_Activity_
From the data below, copy exactly the lines that lie between the one holding "H in amorphous" and the one holding "Answer: Hill shear", including both, and nothing more.

_Task inputs_
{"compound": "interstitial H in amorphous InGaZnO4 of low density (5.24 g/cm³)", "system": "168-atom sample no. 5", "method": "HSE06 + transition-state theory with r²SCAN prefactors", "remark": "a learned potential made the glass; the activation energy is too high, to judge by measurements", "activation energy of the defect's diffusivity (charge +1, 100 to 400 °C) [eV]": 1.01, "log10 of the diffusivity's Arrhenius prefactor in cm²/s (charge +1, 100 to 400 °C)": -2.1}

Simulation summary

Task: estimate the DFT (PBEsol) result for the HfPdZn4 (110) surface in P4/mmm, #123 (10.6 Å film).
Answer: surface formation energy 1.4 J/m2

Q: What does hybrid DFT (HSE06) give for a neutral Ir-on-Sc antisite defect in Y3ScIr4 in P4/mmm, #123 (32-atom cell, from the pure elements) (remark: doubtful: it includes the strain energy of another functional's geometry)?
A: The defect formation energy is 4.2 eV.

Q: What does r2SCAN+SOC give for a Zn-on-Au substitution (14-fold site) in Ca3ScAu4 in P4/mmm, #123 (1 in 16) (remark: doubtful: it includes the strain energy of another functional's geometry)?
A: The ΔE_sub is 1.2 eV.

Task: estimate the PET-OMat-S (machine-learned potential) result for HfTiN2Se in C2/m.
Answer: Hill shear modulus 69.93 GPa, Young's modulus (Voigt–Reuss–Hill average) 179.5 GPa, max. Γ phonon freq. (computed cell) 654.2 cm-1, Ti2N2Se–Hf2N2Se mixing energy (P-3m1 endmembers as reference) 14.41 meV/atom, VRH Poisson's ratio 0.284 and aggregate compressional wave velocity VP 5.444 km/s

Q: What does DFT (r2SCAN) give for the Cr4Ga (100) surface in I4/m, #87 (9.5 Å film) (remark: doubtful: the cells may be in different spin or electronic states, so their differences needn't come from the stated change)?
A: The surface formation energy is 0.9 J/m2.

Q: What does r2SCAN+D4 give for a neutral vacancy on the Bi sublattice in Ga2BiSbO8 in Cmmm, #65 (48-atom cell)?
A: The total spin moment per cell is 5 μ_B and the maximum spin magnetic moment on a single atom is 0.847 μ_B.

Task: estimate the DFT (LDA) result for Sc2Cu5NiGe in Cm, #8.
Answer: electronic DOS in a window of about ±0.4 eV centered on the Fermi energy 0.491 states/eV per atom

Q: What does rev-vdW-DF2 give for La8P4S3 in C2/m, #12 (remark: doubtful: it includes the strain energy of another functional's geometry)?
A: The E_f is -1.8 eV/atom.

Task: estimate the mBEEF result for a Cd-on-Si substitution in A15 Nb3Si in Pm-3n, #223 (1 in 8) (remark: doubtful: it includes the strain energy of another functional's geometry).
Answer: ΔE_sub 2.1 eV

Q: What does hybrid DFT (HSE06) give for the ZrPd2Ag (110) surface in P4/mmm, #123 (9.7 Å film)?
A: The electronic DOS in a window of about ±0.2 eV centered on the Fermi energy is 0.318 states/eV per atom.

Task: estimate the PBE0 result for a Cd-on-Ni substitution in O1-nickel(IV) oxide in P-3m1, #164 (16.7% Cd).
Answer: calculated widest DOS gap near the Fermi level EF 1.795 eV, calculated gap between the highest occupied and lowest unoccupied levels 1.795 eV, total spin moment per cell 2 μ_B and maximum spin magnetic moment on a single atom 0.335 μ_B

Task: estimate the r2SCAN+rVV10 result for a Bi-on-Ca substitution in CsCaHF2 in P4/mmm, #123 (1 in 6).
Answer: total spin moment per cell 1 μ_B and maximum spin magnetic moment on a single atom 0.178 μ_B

==

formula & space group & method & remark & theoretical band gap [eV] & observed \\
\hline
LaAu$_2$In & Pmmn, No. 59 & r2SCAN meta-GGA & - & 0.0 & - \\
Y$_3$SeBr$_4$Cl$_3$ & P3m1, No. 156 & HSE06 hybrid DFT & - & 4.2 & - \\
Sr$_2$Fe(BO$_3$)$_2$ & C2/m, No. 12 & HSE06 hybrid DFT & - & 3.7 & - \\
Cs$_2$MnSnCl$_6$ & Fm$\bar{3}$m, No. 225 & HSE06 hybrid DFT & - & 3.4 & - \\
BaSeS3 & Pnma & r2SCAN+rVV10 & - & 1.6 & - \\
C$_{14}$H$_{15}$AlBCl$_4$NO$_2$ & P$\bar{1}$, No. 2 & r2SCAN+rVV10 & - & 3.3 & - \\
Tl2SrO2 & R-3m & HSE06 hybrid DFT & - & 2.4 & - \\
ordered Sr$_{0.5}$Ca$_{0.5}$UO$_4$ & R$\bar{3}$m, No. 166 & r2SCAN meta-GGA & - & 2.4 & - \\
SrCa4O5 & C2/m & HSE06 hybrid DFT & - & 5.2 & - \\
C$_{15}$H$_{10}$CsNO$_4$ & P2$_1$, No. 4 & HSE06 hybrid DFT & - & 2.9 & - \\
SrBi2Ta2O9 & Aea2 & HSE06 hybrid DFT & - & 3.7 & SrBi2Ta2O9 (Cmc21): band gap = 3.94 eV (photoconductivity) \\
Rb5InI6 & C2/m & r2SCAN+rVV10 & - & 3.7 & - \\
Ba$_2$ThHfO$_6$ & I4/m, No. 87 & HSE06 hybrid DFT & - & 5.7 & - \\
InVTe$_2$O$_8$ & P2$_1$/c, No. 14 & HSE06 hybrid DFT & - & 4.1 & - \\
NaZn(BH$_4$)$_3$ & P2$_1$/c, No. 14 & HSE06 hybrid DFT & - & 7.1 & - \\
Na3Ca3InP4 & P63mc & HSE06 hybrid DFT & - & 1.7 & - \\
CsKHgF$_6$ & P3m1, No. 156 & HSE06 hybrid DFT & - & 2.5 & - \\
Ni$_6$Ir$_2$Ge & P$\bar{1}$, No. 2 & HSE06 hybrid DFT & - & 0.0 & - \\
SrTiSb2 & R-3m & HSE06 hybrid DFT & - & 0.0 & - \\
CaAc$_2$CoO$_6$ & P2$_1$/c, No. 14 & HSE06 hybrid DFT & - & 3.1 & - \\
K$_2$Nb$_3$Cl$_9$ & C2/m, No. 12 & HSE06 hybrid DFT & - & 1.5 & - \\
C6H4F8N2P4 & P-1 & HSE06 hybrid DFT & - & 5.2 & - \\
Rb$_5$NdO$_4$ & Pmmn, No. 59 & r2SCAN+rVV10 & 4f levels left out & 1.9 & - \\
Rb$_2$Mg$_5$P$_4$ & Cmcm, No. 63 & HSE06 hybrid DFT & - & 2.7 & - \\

==

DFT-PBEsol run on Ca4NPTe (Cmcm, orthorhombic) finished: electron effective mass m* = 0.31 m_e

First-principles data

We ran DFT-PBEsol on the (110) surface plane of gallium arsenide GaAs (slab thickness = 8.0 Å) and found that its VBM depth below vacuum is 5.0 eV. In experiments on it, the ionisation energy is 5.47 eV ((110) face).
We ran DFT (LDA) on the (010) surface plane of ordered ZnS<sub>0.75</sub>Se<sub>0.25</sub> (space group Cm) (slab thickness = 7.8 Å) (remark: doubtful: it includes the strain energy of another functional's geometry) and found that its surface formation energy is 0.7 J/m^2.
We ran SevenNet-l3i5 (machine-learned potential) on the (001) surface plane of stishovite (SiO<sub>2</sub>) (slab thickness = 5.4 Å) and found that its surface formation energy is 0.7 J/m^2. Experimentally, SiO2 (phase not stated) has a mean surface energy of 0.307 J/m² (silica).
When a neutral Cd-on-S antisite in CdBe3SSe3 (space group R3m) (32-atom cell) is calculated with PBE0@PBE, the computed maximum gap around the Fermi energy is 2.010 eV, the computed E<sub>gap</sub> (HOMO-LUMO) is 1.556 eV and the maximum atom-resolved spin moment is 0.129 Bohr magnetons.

_Task response_
{"compound": "interstitial H in amorphous InGaZnO4 of low density (5.24 g/cm³)", "system": "168-atom sample no. 5", "method": "HSE06 + transition-state theory with r²SCAN prefactors", "remark": "a learned potential made the glass; the activation energy is too high, to judge by measurements", "activation energy of the defect's diffusivity (charge +1, 100 to 400 °C) [eV]": 1.01, "log10 of the diffusivity's Arrhenius prefactor in cm²/s (charge +1, 100 to 400 °C)": -2.1}

Simulation summary

Task: estimate the DFT (PBEsol) result for the HfPdZn4 (110) surface in P4/mmm, #123 (10.6 Å film).
Answer: surface formation energy 1.4 J/m2

Q: What does hybrid DFT (HSE06) give for a neutral Ir-on-Sc antisite defect in Y3ScIr4 in P4/mmm, #123 (32-atom cell, from the pure elements) (remark: doubtful: it includes the strain energy of another functional's geometry)?
A: The defect formation energy is 4.2 eV.

Q: What does r2SCAN+SOC give for a Zn-on-Au substitution (14-fold site) in Ca3ScAu4 in P4/mmm, #123 (1 in 16) (remark: doubtful: it includes the strain energy of another functional's geometry)?
A: The ΔE_sub is 1.2 eV.

Task: estimate the PET-OMat-S (machine-learned potential) result for HfTiN2Se in C2/m.
Answer: Hill shear modulus 69.93 GPa, Young's modulus (Voigt–Reuss–Hill average) 179.5 GPa, max. Γ phonon freq. (computed cell) 654.2 cm-1, Ti2N2Se–Hf2N2Se mixing energy (P-3m1 endmembers as reference) 14.41 meV/atom, VRH Poisson's ratio 0.284 and aggregate compressional wave velocity VP 5.444 km/s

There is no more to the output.